Michael Mercieca, a Japanese-American, was one of Microsoft's top salesmen in Austin, Texas who has worked for the company for the last 17 years. He was a single dad, and had a sexual relationship with Lori Aulds, a co-worker, which ended at his request. In 2007, she became his direct manager. According to the complaint, she told Mercieca, "You have ruined me for sex with my boyfriends," and commented at the office on her sexual relationships with her new boyfriends. According to trial evidence, she insisted that he get involved in her and her new boyfriend's relationship disputes -- even though he told her several times that it made him uncomfortable.

Things got much worse in 2009, when Aulds had a sleepover with Tracey Rummel, a marketing consultant whom Microsoft would soon hire. They hatched a plot where Rummel made a false charge that Mercieca had sexually harassed her. Rummel passed on the phony claim to her boss, National Sales Director David Tannebaum and then to his supervisor, Eddie O'Brien, a Microsoft Vice President.
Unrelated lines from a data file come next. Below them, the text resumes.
formula, space group, functional, result
Pd2BiTe, "Pbcm, No. 57", r²SCAN, PDOS(EF) of palladium 4d orbitals per eV per atom of Pd 0.28; PDOS(EF) of bismuth 6s orbitals per eV per atom of Bi 0.057; PDOS(EF) of bismuth 6p orbitals per eV per atom of Bi 0.45; PDOS(EF) of tellurium 5s orbitals per eV per atom of Te 0.037; PDOS(EF) of tellurium 5p orbitals per eV per atom of Te 0.55
Ta2WGa2, "P4/mbm, No. 127", r²SCAN, real part of the dielectric constant at a wavelength of 633 nm 4.0; absorptive part ε2 of the complex permittivity for 633 nm light 19
Sb2O5, "C2/c, No. 15", r²SCAN shifted to the HSE06 gap, "calculated optical absorption onset relative to Eg 0.22 eV; E_onset (direct absorption, α = 10/μm) 4.07 eV; 589 nm absorption coefficient due to k-conserving transitions 0.00 per μm; theoretical maximum power conversion efficiency of a 0.5 μm thick solar cell from direct absorption 11.0 %"
Be3Mn4Si3O12Se, P-43n, r²SCAN+U, ΔHf -2.68 eV atom⁻¹
Sr6Au5Sn, "Immm, No. 71", r²SCAN, color coordinate L* 78; CIE a* 4; b* value 33; chroma C* 33
Mn2CoAl, "F-43m, No. 216", r²SCAN, color coordinate L* 78; CIE a* -2; b* value 4; chroma C* 5
NiPt3, Imm2, r²SCAN, modulus of rigidity (G) 72.5 GPa; Young modulus 197 GPa; transverse contraction ratio 0.36; mass density 18.4 g cm⁻³; bulk modulus under hydrostatic loading 236 GPa; universal anisotropy index A^U 1.5
Sc6PtAg5, "Immm, No. 71", r²SCAN, ratio of absorption cross-section to particle volume for a small sphere suspended in water at wavelengths of 400 to 700 nm 28 μm²/μm³; ratio of absorption cross-section to particle volume for a small sphere suspended in water at wavelengths of 700 to 1350 nm 8.9 μm²/μm³
Gd7Ti8O26, "P1, No. 1", HSE06, magnitude of the largest Gd magnetic moment within atomic spheres 6.85 μB; magnitude of the largest Ti magnetic moment within atomic spheres 0.60 μB
Chevrel-phase YbMo6S8, -, r²SCAN, average Bader volume per Yb atom 16.3 Å^3; average Bader volume per Mo atom 13.2 Å^3; average Bader volume per S atom 22.5 Å^3
Y3In3HfTe8, R-3m, r²SCAN+rVV10, solar absorptivity of the opaque material 64 %; visible light transmittance of a 10 nm film 38 %; hyperbolic spectral bandwidth Δ(ħω) 0.00 eV; average imaginary part of the interband relative permittivity (800–2500 nm) 1.2
Ca2Fe3O8, "P-1, No. 2", r²SCAN+U shifted to the HSE06 gap, index of refraction at 51° to the b-axis for a wavelength of 589 nm 2.10; 589 nm refractive index for polarization 46° off the c-axis 2.60; refractive index n at 38° from [100] (λ = 589 nm) 2.99
YCrSi2, "Cmcm, No. 63", r²SCAN, bulk modulus B 99 GPa
RhPt6Au, P4/mmm, r²SCAN, "normalized volume derivative of the magnetic moment, (V/M)(dM/dV) 1.79; bulk modulus under hydrostatic loading 246 GPa"
EuBr3·6H2O, P2/c, r²SCAN+rVV10, opposite-spin valence band edge below the VBM 0.07 eV; E_CBM(opposite spin) − E_CBM 3.98 eV
YbGa2Al2, I4/mmm, r²SCAN, wavelength of the reflectance dip 700 nm; R at the reflectance dip 52 %
NiCuZnGa, "F-43m, No. 216", r²SCAN, wavelength of the reflectance dip 560 nm; R at the reflectance dip 28 %
K2AcReN4, I-4, r²SCAN, ΔHf -0.71 eV atom⁻¹
AlSbSe4, "C2/m, No. 12", r²SCAN+rVV10, real part of the dielectric constant at a wavelength of 633 nm 9.1; absorptive part ε2 of the complex permittivity for 633 nm light 2.8
V(SO4)2, P1, r²SCAN+U, magnetization M 0.09 Bohr magnetons per atom
V3Mo3B4, "Amm2, No. 38", r²SCAN, interband contribution to ε2 at 3 eV 21; interband contribution to ε2 at 5 eV 15
CoPtP, "F-43m, No. 216", r²SCAN, unscreened Drude plasma frequency ħω_p 4.91 eV; lowest plasmon energy ħω_pl 22.14 eV; localized surface plasmon resonance quality factor −ε1/ε2 at 633 nm 0.02; solar absorptivity of the opaque material 43 %; visible light transmittance of a 10 nm film 22 %; average imaginary part of the interband relative permittivity (800–2500 nm) 22
La5YMg4, P4/mmm, r²SCAN, avg. Bader charge (La) 0.53 e; avg. Bader charge (Y) -0.17 e; avg. Bader charge (Mg) -0.62 e
Sc4SnBiN2, "P-6m2, No. 187", r²SCAN, "resistivity × MFP, worst axis 52.2 ×10⁻¹⁶ Ω m²"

Rather than take formal action, the managers created the hostile workplace from hell. Mercieca noticed he was being treated differently at work -- people would scatter when he came to the water cooler and he was excluded from customer events and conferences. Aulds cut his expense budget, questioned his vacation requests and cut him off from customer communications. Tannebaum chastised him for missing a deadline by only three hours and criticized him for not doing his job well. He and VP O'Brien called Mercieca's customers trying to dig up dirt about him. Aulds made disparaging remarks about Japanese people and questioned his green card status.

Mercieca filed an internal complaint with the company. Two weeks later, now-employee Tracy Rummel filed a formal sexual harassment charge against him. An HR worker who was in on the scheme helped her write the complaint. Through legal discovery, Mercieca's lawyers learned that she had conspired with Aulds to file the trumped-up charge. After 16 straight months of abuse, Mercieca sent a letter saying Microsoft had constructively terminated him. Mercieca filed a defamation suit against Tracy Rummel in 2011, also charging Microsoft with harassment, discrimination based on sex, age, and national origin.

In April Mercieca won his case at trial, and last week a Texas judge ordered Microsoft to pay him $2 million in damages.

The takeaway: Some workplaces seem to resemble high school, but the consequences, unlike those in high school, can be permanent and life-altering. And in the workplace, such behavior is illegal.